WORK TO COMPLETE:
Lines to return, exactly: from the line with "Cl -9.546 -1.123 6.525" to the line with "Cd -9.598 3.374 7.945" in the entries below, both included.

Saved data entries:
Relaxed structures: CdCl2

One point defect at a time was put into a sheet of CdCl2: Cl vacancy; Cd vacancy; Cl-on-Cd antisite. The perfect cell has 36 atoms. Its lattice was held, and the atoms relaxed.

A neutral Cl vacancy in a sheet of CdCl2, 36-atom cell, spin-polarized, relaxed in PBEsol (Quantum ESPRESSO):
35
Lattice="0 13.2502 0 -11.475 -6.6251 0 0 0 15.89" pbc="T T F"
Cl -7.757 -4.427 6.534
Cl -9.624 -1.192 6.534
Cl -5.751 -1.112 6.482
Cl -1.868 -1.007 6.534
Cl -7.65 2.208 6.485
Cl -3.719 2.199 6.534
Cl -1.851 5.434 6.534
Cl -5.724 5.513 6.482
Cl -9.607 5.618 6.534
Cl -3.825 8.833 6.485
Cl 0 8.849 6.482
Cd -5.773 -3.326 7.9
Cd -7.68 -0.024 7.9
Cd -3.839 -0.008 7.944
Cd -5.702 3.299 7.9
Cd -9.568 3.35 7.9
Cd -7.636 6.617 7.944
Cd -3.795 6.601 7.9
Cd 0 6.641 7.944
Cd -1.907 9.975 7.9
Cd -9.685 -3.383 8.043
Cd 0 0.141 8.043
Cd -1.79 3.242 8.043
Cl -7.671 -2.221 9.343
Cl -9.557 1.126 9.333
Cl -5.76 1.098 9.333
Cl -7.634 4.401 9.333
Cl -3.804 4.404 9.343
Cl -5.715 7.723 9.333
Cl -1.918 7.751 9.333
Cl -3.841 11.026 9.333
Cl 0 11.067 9.343
Cl -1.976 1.067 9.508
Cl 0 4.49 9.508
Cl -9.499 7.692 9.508

A neutral Cd vacancy in a sheet of CdCl2, 36-atom cell, spin-polarized, relaxed in PBEsol (Quantum ESPRESSO):
35
Lattice="0 13.2502 0 -11.475 -6.6251 0 0 0 15.89" pbc="T T F"
Cl -7.61 -4.393 6.498
Cl -2.033 -1.174 6.467
Cl -9.546 -1.123 6.525
Cl -5.729 -1.081 6.525
Cl -7.674 2.204 6.525
Cl -3.865 2.232 6.498
Cl 0 2.348 6.467
Cl -9.442 5.451 6.467
Cl -5.746 5.544 6.525
Cl -1.929 5.502 6.525
Cl -3.801 8.829 6.525
Cl 0 8.787 6.498
Cd -9.598 -3.374 7.945
Cd -5.738 -3.313 7.945
Cd -7.65 0 7.945
Cd -3.754 0 7.945
Cd -5.738 3.313 7.945
Cd -1.877 3.251 7.945
Cd -9.598 3.374 7.945
Cd -7.721 6.625 7.945
Cd -3.825 6.625 7.945
Cd 0 6.625 7.945
Cd -1.877 9.999 7.945
Cl -9.442 -5.451 9.423
Cl -7.674 -2.204 9.365
Cl -3.865 -2.232 9.392
Cl -9.546 1.123 9.365
Cl -5.729 1.081 9.365
Cl -2.033 1.174 9.423
Cl -7.61 4.393 9.392
Cl -3.801 4.421 9.365
Cl 0 4.463 9.392
Cl -5.746 7.706 9.365
Cl -1.929 7.748 9.365
Cl 0 10.903 9.423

SOLUTION:
Cl -9.546 -1.123 6.525
Cl -5.729 -1.081 6.525
Cl -7.674 2.204 6.525
Cl -3.865 2.232 6.498
Cl 0 2.348 6.467
Cl -9.442 5.451 6.467
Cl -5.746 5.544 6.525
Cl -1.929 5.502 6.525
Cl -3.801 8.829 6.525
Cl 0 8.787 6.498
Cd -9.598 -3.374 7.945
Cd -5.738 -3.313 7.945
Cd -7.65 0 7.945
Cd -3.754 0 7.945
Cd -5.738 3.313 7.945
Cd -1.877 3.251 7.945
Cd -9.598 3.374 7.945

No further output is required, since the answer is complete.